One of my focuses this year is on Zen practice. As many of you know I spent the greater part of October and much of November on retreat in Crestone for something called the study month. This was a powerful time for me to deepen my meditation practice, re-center, and forge a deep connection with the practice and our lineage (the focus of our month). There is a lot to say about this month that I may return to, but the point today is that when I finished and returned to Boulder, there was absolutely no question that this practice, this way of life is paramount to everything else I do. I began sitting 3-4 mornings a week, spending more and more time at the Boulder Zen Center (which operates the Briar Rose B&B – a fabulous place to stay or just stop by for tea next time you’re in Boulder). Someone found out I had an MBA and was good with math and next thing I knew I was elected to the board as treasurer. I often call my mornings at the Zen Center my “old man retired time”. After meditation and service, those of us that can, usually stick around for tea, shooting the dharma or just catching up on life. Despite the fact that we aren’t all old, retired or men, I see what the lives of old retired men are all about. I love it!

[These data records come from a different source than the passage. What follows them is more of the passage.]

Relaxed structures: Ti2Nb5

Films of Ti2Nb5 with (110) faces were cut to different thicknesses. Each has the bulk's composition, and bare surfaces. Indices refer to the conventional cell of the ordered crystal (C2/m). On the cubic axes of the simpler crystal in which Ti and Nb aren't told apart, (110) is of the type {431}. The in-plane lattice was held at the bulk's, and all atoms relaxed.

The (110) surface of Ti2Nb5 (C2/m), 4.5 Å film, relaxed in PBE (Quantum ESPRESSO):
7
Lattice="2.8538 -0.0001 0 -0.9508 9.725 0 0 0 16.8528" pbc="T T F"
Nb 2.084 1.325 6.816
Nb -0.019 3.871 7.258
Ti 0.918 6.508 7.789
Nb 1.903 9.175 8.426
Ti 0.985 2.117 9.064
Nb 1.922 4.754 9.595
Nb -0.181 7.299 10.037

The (110) surface of Ti2Nb5 (C2/m), 9.0 Å film, relaxed in PBE (Quantum ESPRESSO):
14
Lattice="2.8538 -0.0001 0 -0.9508 9.725 0 0 0 21.3513" pbc="T T F"
Nb 2.095 1.361 6.753
Nb -0.003 3.842 7.265
Ti 0.85 6.454 7.826
Nb -0.896 9.214 8.424
Ti 0.974 2.064 9.136
Nb 1.961 4.709 9.675
Nb -0.078 7.347 10.252
Nb 1.981 0.177 11.099
Nb -0.058 2.815 11.677
Ti 0.929 5.46 12.216
Nb 1.848 8.035 12.927
Ti 1.053 1.07 13.525
Nb 1.906 3.681 14.086
Nb -0.192 6.163 14.598

The (110) surface of Ti2Nb5 (C2/m), 13.5 Å film, relaxed in PBE (Quantum ESPRESSO):
21
Lattice="2.8538 -0.0001 0 -0.9508 9.725 0 0 0 25.8497" pbc="T T F"
Nb 2.106 1.374 6.74
Nb 0.004 3.853 7.274
Ti 0.886 6.446 7.85
Nb -0.893 9.209 8.415
Ti 0.985 2.055 9.125
Nb 1.97 4.692 9.703
Nb -0.074 7.334 10.256
Nb 1.967 0.189 11.061
Nb -0.096 2.805 11.68
Ti 0.94 5.447 12.229
Nb 1.903 8.074 12.925
Ti 0.963 0.976 13.621
Nb 1.999 3.618 14.169
Nb -0.064 6.234 14.788
Nb 1.026 8.814 15.594
Nb -0.067 1.731 16.147
Ti 0.918 4.368 16.725
Nb 1.845 6.939 17.435
Ti 0.066 9.702 18
Nb 1.899 2.57 18.576
Nb -0.203 5.049 19.109

Relaxed structures: CeIr5

Hydrostatic pressure was applied to CeIr5. The atoms and the lattice relaxed at each pressure.

CeIr5 (P6/mmm), at 5 GPa, relaxed in r2SCAN:
{"group": "P6/mmm", "cell": {"a": 5.224, "c": 4.317}, "sites": [["Ce", "1a", 0, 0, 0], ["Ir", "2c", "1/3", "2/3", 0], ["Ir", "3g", 0, 0.5, 0.5]]}

CeIr5 (P6/mmm), at 5 GPa, relaxed in PBEsol:
{"group": "P6/mmm", "cell": {"a": 5.198, "c": 4.296}, "sites": [["Ce", "1a", 0, 0, 0], ["Ir", "2c", "1/3", "2/3", 0], ["Ir", "3g", 0, 0.5, 0.5]]}

CeIr5 (P6/mmm), at 10 GPa, relaxed in r2SCAN:
{"group": "P6/mmm", "cell": {"a": 5.19, "c": 4.298}, "sites": [["Ce", "1a", 0, 0, 0], ["Ir", "2c", "1/3", "2/3", 0], ["Ir", "3g", 0, 0.5, 0.5]]}

CeIr5 (P6/mmm), at 10 GPa, relaxed in PBEsol:
{"group": "P6/mmm", "cell": {"a": 5.166, "c": 4.277}, "sites": [["Ce", "1a", 0, 0, 0], ["Ir", "2c", "1/3", "2/3", 0], ["Ir", "3g", 0, 0.5, 0.5]]}

CeIr5 (P6/mmm), at 15 GPa, relaxed in r2SCAN:
{"group": "P6/mmm", "cell": {"a": 5.16, "c": 4.281}, "sites": [["Ce", "1a", 0, 0, 0], ["Ir", "2c", "1/3", "2/3", 0], ["Ir", "3g", 0, 0.5, 0.5]]}

CeIr5 (P6/mmm), at 15 GPa, relaxed in PBEsol:
{"group": "P6/mmm", "cell": {"a": 5.136, "c": 4.26}, "sites": [["Ce", "1a", 0, 0, 0], ["Ir", "2c", "1/3", "2/3", 0], ["Ir", "3g", 0, 0.5, 0.5]]}

CeIr5 (P6/mmm), at 20 GPa, relaxed in r2SCAN:
{"group": "P6/mmm", "cell": {"a": 5.131, "c": 4.264}, "sites": [["Ce", "1a", 0, 0, 0], ["Ir", "2c", "1/3", "2/3", 0], ["Ir", "3g", 0, 0.5, 0.5]]}

CeIr5 (P6/mmm), at 20 GPa, relaxed in PBEsol:
{"group": "P6/mmm", "cell": {"a": 5.108, "c": 4.244}, "sites": [["Ce", "1a", 0, 0, 0], ["Ir", "2c", "1/3", "2/3", 0], ["Ir", "3g", 0, 0.5, 0.5]]}

Relaxed structures: NaBiSTe

In NaBiSTe, every Na atom was replaced by Rb or Ag. Each began in the structure of NaBiSTe, and the atoms and the lattice relaxed within its symmetry.

NaBiSTe (R3m), relaxed in r2SCAN (our DFT code):
{"group": "R3m", "cell": {"a": 4.255, "c": 21.621}, "sites": [["Bi", "3a", 0, 0, 0.5206], ["Na", "3a", 0, 0, 0.9977], ["S", "3a", 0, 0, 0.2592], ["Te", "3a", 0, 0, 0.7672]]}

RbBiSTe (R3m), relaxed in r2SCAN (our DFT code):
{"group": "R3m", "cell": {"a": 4.371, "c": 24.459}, "sites": [["Bi", "3a", 0, 0, 0.5196], ["Rb", "3a", 0, 0, 0.0007], ["S", "3a", 0, 0, 0.2464], ["Te", "3a", 0, 0, 0.7781]]}

AgBiSTe (R3m), unstable to distortion according to a learned potential, relaxed in r2SCAN (our DFT code):
{"group": "R3m", "cell": {"a": 4.221, "c": 20.031}, "sites": [["Ag", "3a", 0, 0, 0.9991], ["Bi", "3a", 0, 0, 0.5205], ["S", "3a", 0, 0, 0.2667], ["Te", "3a", 0, 0, 0.7585]]}

AgBiSTe (R3m), held on the lattice of NaBiSTe, relaxed in r2SCAN (our DFT code):
{"group": "R3m", "cell": {"a": 4.256, "c": 21.622}, "sites": [["Ag", "3a", 0, 0, 0.9809], ["Bi", "3a", 0, 0, 0.5222], ["S", "3a", 0, 0, 0.2712], ["Te", "3a", 0, 0, 0.7705]]}

AgBiSTe (R3m), held on the lattice of NaBiSTe, relaxed in PBEsol (our DFT code):
{"group": "R3m", "cell": {"a": 4.214, "c": 21.499}, "sites": [["Ag", "3a", 0, 0, 0.0248], ["Bi", "3a", 0, 0, 0.4766], ["S", "3a", 0, 0, 0.7251], ["Te", "3a", 0, 0, 0.2287]]}

AgBiSTe (R3m), held on the lattice of NaBiSTe, relaxed in LDA (CP2K):
{"group": "R3m", "cell": {"a": 4.197, "c": 21.097}, "sites": [["Ag", "3a", 0, 0, 0.0164], ["Bi", "3a", 0, 0, 0.4794], ["S", "3a", 0, 0, 0.725], ["Te", "3a", 0, 0, 0.2344]]}

Relaxed point defects in CsScO2 (P63/mmc)

Each is one defect in a periodic cell, named by the atoms that it adds and removes. Nearby atoms may have rearranged, and its site needn't be the most stable one. Unless it was free, the lattice is the bulk crystal's, which may come from another functional.

Sc in place of one O atom (Cs18O35Sc19, charge +2, atomic moments summing to 0.9 μB), loosely relaxed in r2SCAN:
72
Lattice="10.0032 0 0 5.0016 8.6631 0 0 0 13.4021" pbc="T T T"
Sc 3.371 0.007 0.031
Sc 6.633 0.006 0.032
Sc 10.006 5.819 0.03
O 8.361 4.786 1.012
O 11.644 4.786 1.013
O 10.002 7.68 1.007
O 3.384 1.952 1.052
O 6.617 1.952 1.051
O 4.998 5.304 1.139
Sc 5.005 7.515 1.15
O 7.002 7.584 1.194
O 13.008 7.593 1.198
Cs 3.347 3.891 3.29
Cs 6.667 3.889 3.293
Cs 5.002 0.979 3.387
Cs 10.006 3.838 3.392
Cs 1.707 0.972 3.453
Cs 8.313 0.984 3.457
Cs 8.37 6.735 3.456
Cs 11.646 6.725 3.45
Cs 5.004 6.726 3.932
O 10.004 1.943 5.668
O 3.347 1.972 5.67
O 6.657 1.971 5.671
O 5 4.826 5.724
O 8.316 4.831 5.67
O 11.69 4.831 5.67
O 6.69 7.736 5.727
O 10.005 7.737 5.692
O 13.314 7.735 5.728
Sc 3.355 0.034 6.719
Sc 6.648 0.033 6.722
Sc 5.002 2.917 6.706
Sc 8.317 2.933 6.677
Sc 11.691 2.933 6.679
Sc 10.002 5.8 6.734
Sc 10.003 0.054 6.75
Sc 6.699 5.775 6.795
Sc 13.305 5.776 6.793
O 10.004 3.892 7.741
O 1.675 1.001 7.756
O 5 0.99 7.765
O 8.33 1.002 7.758
O 3.318 3.889 7.791
O 6.686 3.89 7.79
O 8.35 6.749 7.788
O 11.655 6.748 7.789
O 5.001 6.769 7.799
Cs 10.001 1.985 9.749
Cs 6.683 7.728 9.946
Cs 3.344 1.97 9.976
Cs 6.644 1.967 9.974
Cs 8.342 4.835 10.042
Cs 11.65 4.837 10.047
Cs 13.305 7.73 9.952
Cs 4.998 4.871 10.115
Cs 10.003 7.727 10.087
O 8.114 1.096 12.25
O 1.884 1.092 12.251
O 8.366 6.713 12.335
O 11.641 6.714 12.337
O 5 0.992 12.371
O 10.004 3.605 12.403
O 3.385 3.902 12.392
O 6.615 3.901 12.392
O 4.994 7.048 12.489
Sc 10 0.486 12.559
Sc 1.794 2.943 13.329
Sc 8.207 2.943 13.331
Sc 5.001 2.767 13.359
Sc 6.845 5.737 13.392
Sc 13.168 5.739 13.393

Relaxed structures: Ga2AsSb

Biaxial strain was applied to Ga2AsSb in the (11-20) plane. Positive strain is tensile. Indices refer to the conventional cell of the ordered crystal (R3m). On the cubic axes of the simpler crystal in which As and Sb aren't told apart, (11-20) is of the type {110}. The atoms and the rest of the lattice relaxed, so that the only stress is the imposed one.

Ga2AsSb (R3m), +0.8% biaxial strain in the (11-20) plane, relaxed in PBEsol (VASP):
{"group": "Cm", "cell": {"a": 7.276, "b": 4.148, "c": 7.282, "beta": 109.45}, "sites": [["As", "2a", 0.3747, 0.5, 0.6257], ["Ga", "2a", 0.0049, 0.5, 0.5139], ["Ga", "2a", 0.4957, 0.5, 0.9844], ["Sb", "2a", 0.3747, 0, 0.126]]}

Ga2AsSb (R3m), +1.6% biaxial strain in the (11-20) plane, relaxed in PBEsol (VASP):
{"group": "Cm", "cell": {"a": 7.334, "b": 4.13, "c": 7.34, "beta": 109.45}, "sites": [["As", "2a", 0.3745, 0.5, 0.6263], ["Ga", "2a", 0.0051, 0.5, 0.5135], ["Ga", "2a", 0.4963, 0.5, 0.984], ["Sb", "2a", 0.3742, 0, 0.1263]]}

Ga2AsSb (R3m), +2.4% biaxial strain in the (11-20) plane, relaxed in PBEsol (VASP):
{"group": "Cm", "cell": {"a": 7.392, "b": 4.113, "c": 7.398, "beta": 109.45}, "sites": [["As", "2a", 0.3743, 0.5, 0.6268], ["Ga", "2a", 0.0053, 0.5, 0.5132], ["Ga", "2a", 0.4968, 0.5, 0.9835], ["Sb", "2a", 0.3737, 0, 0.1265]]}

Ga2AsSb (R3m), +2.4% biaxial strain in the (11-20) plane, other dimensions held, relaxed in PBEsol (VASP):
{"group": "Cm", "cell": {"a": 7.392, "b": 4.168, "c": 7.398, "beta": 109.45}, "sites": [["As", "2a", 0.1252, 0, 0.3734], ["Ga", "2a", 0.0038, 0, 0.0158], ["Ga", "2a", 0.495, 0, 0.4866], ["Sb", "2a", 0.1259, 0.5, 0.8743]]}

January came around and two of our pillars at the Zen Center headed to Crestone for Practice Period (90 day intensive practice) and suddenly several mediation periods needed a Doan (person who holds the space, rings the bells and runs service). Despite the upcoming move to Denver, I decided to formally commit to being here on Thursday mornings, Thursday evenings and Friday mornings. Its sort of like having a mini-retreat every week. As I type this I’m sitting in the Briar Rose living room after tea, enjoying my weekly vagabond day in Boulder. It has also been a nice way to ‘break-up’ with Boulder, still getting to the gym, my favorite coffee shops and spending time with my friends.
In addition to Zen, there is skiing, working out, reading, and a growing commitment to writing. I’m taking a series of writing courses this winter to get me kick-started on writing more effectively, hopefully at some point this year creating a new blog and website directed towards future income. One of my goals this year is two blog entries a week so watch out!
I hope everyone is off to a great 2011, and I look forward to being much more communicative this year!